Categorizing business expenses will help you in managing your business’s finances effectively. Furthermore, a business expense categories list will help you gain insights into your spending patterns, identify areas for cost-saving, and maximize your tax deductions.
Categorizing expenses accurately and separating deductible and non-deductible expenses will allow you to reduce your tax liability and keep more of your hard-earned money.
It is essential to remember that the IRS requires accurate and detailed records of business expenses, and failing to categorize expenses properly could result in penalties or audits.
Ensure you utilize the right tools like a corporate credit card or expense tracking software. Remember also to follow the best practices for expense categorization that will simplify the process and help you gain valuable insights into your business’s financial health.
Business expenses can be categorized based on office expenses, travel expenses, utilities, rent, salaries, equipment, advertising, and others. The categories will depend on the nature of the business and the expenses incurred.
Categorizing expenses can help you keep track of your spending, identify areas for cost-cutting, create accurate financial statements, and make informed decisions about future expenditures. Grouping similar expenses helps you see where your money is going and how to improve your bottom line.

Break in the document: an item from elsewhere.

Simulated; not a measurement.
{"formula": "InGeSe3", "space_group": "P-31m", "property": "one free layer's structure and bands, and the energy to peel it off the crystal", "method": {"name": "r²SCAN+rVV10, with HSE06 for the gap that is marked so", "program": "dft", "known_error": "In our tests its exfoliation energies lay within the wide scatter of measurements for three crystals and 35% under the one measurement for a fourth, the gaps of 11 monolayers were on average a fifth narrower than tunnelling spectra give on a substrate (which itself narrows them), and the ionisation energies of three dichalcogenides were within 0.15 eV of the usual values on a substrate, so that with the narrow gaps their affinities came out 0.4 to 0.6 eV too large, while wide-gap BN's ionisation energy was 1.5 eV too small. Those tests were all without HSE06."}, "notes": ["The layer's values leave out spin–orbit coupling.", "The shortest contact between the crystal's layers is Se–Se.", "The layer was relaxed with about 14 Å of vacuum between its images, keeping its symmetry, and wasn't tested for distortions or unstable vibrations. Its cell is converged to about 0.3% by its stress, with any steps made between relaxations in fixed cells.", "The space group and the ground state are the bulk crystal's, as are the sizes of the errors in the later notes, though their warnings about the method hold for the layer too."], "caution": "Some of these results are doubtful; see the notes after them.", "values": {"exfoliation_energy_meV_per_Å2": 16.4, "exfoliation_energy_meV_per_atom": 62, "exfoliation_energy_from_a_better_stacking_meV_per_Å2": 17.0, "layer_band_gap_eV": 1.83, "layer_gap_is_direct": null, "layer_least_direct_gap_eV": 1.85, "layer_least_direct_gap_at": "Γ", "layer_band_gap_hse06_eV": 2.25, "layer_ionisation_energy_eV": 6.29, "layer_electron_affinity_eV": 4.46, "layer_magnetic_order": "none", "layer_thickness_between_outermost_nuclei_Å": 3.55, "layer_strain_when_freed_percent": 0.0, "layer_spacing_in_the_crystal_Å": 6.79, "shortest_contact_between_layers_Å": 3.82}, "structure": {"free_layer": {"layer_group_in_its_standard_setting": "p-31m", "cell": {"a": 6.6, "b": 6.6, "gamma": 120.0}, "columns": ["element", "x", "y", "height_Å"], "atoms": [["In", 0.3333, 0.6667, 0.0], ["In", 0.6667, 0.3333, 0.0], ["Ge", 0.0, 0.0, -1.182], ["Ge", 0.0, 0.0, 1.182], ["Se", 0.0, 0.3462, -1.776], ["Se", 0.3462, 0.0, -1.776], ["Se", 0.6538, 0.6538, -1.776], ["Se", 0.0, 0.6538, 1.776], ["Se", 0.3462, 0.3462, 1.776], ["Se", 0.6538, 0.0, 1.776]], "relaxed_in": "r²SCAN+rVV10"}, "bulk_crystal": {"cell": {"a": 6.6, "c": 6.791}, "sites": [["In", "2c", "1/3", "2/3", 0], ["Ge", "2e", 0, 0, 0.174], ["Se", "6k", 0.3459, 0, 0.2621]], "relaxed_in": "r²SCAN+rVV10", "starting_structure": "a calculated one, made by putting other elements into a structure from the Materials Project or the Crystallography Open Database and relaxing it with the learned potential PET-OMat"}}, "ground_state": {"method": "r²SCAN+rVV10", "program": "dft", "energy_above_hull_meV_per_atom": 0, "magnetic_order": "none"}, "notes_on_the_results": {"notes": ["By an estimate from runs of rigid layers, the crystal would gain 0.6 meV/Å² by sliding its layers to another stacking.", "The layer's gap comes out indirect, with its valence top at K and its conduction bottom at Γ, but by under 0.1 eV, too little for the method to settle.", "In HSE06, by the DFT code, at the same positions and without spin–orbit coupling, the layer's gap is 2.25 eV, direct or nearly so. The crystal's gap in HSE06 is 1.40 eV.", "The remaining notes are on the crystal's structure and ground state.", "At its size, the gap in r²SCAN+rVV10 is typically 20 to 40% too narrow, by our tests, and can be under half the real one."]}, "run_times": {"this_property": ["r²SCAN+rVV10 single point, 7 runs (10 atoms): from 9 s to 37 s (both of those: 4×4×4 k-mesh) on 4 vCPUs, summing to 2.9 min.", "r²SCAN+rVV10 relaxation in a fixed cell, 2 runs (10 atoms, 16 k-points, cell with vacuum): 32 s (3 steps) and 2.5 min (4 steps) on 4 vCPUs.", "r²SCAN+rVV10 single point with band energies (10 atoms, 16 k-points, bands at 18 k-points, cell with vacuum): 16 s on 4 vCPUs (AMD EPYC).", "r²SCAN+rVV10 single point with band energies, 2 runs (10 atoms, 16 k-points, cell with vacuum): 8 s (bands at 30 k-points) and 23 s (bands at 47 k-points) on 16 vCPUs.", "HSE06 single point with band energies (10 atoms, 32 k-points, bands at 4 k-points, cell with vacuum): 1.8 min on 32 vCPUs (Intel Xeon).", "HSE06 single point with band energies (10 atoms, 4×4×4 k-mesh, bands at 1 k-point): 64 s on 16 vCPUs (Intel Xeon).", "Together these used 1.8 vCPU-hours."]}}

Examples of business expenses include office supplies, travel expenses, rent, salaries and wages, and equipment purchases. Other examples include advertising and marketing costs, utilities, insurance premiums, and taxes.
The three categories of expenses are fixed, variable, and periodic expenses. Fixed expenses remain the same regardless of the volume of business, while variable expenses change based on business activity. Periodic expenses occur at fixed intervals of time.
Ordinary and necessary expenses for conducting business qualify in the tax-deductible business expenses list. A general tax-deductible business expense list may include rent, utilities, wages, taxes, insurance, supplies, and business-related travel expenses.
Yes, you can write off meals and entertainment expenses. However, the amount can vary based on the applicable regulations. The expenses must be directly related to conducting business, and documentation is required to prove the expenses were incurred for a legitimate business purpose.
Businesses can track their expenses and receipts by using accounting software and spreadsheets. It is important to keep all receipts and document the business purpose of each expense to ensure accurate tracking and reporting.
Businesses can consult with their tax professional or refer to relevant guidelines to determine if a particular expense is deductible. The eligibility of a business expense may depend on the nature of the expense and how it relates to the business.
Expenses that are ordinary and necessary for conducting business can be shown to save tax in business. Examples include office supplies, rent, utilities, etc.
The four most common tax deductions for businesses include expenses for business use of a vehicle, travel expenses, office expenses, and depreciation of assets. Other common deductions include expenses for professional services, insurance premiums, and employee benefits.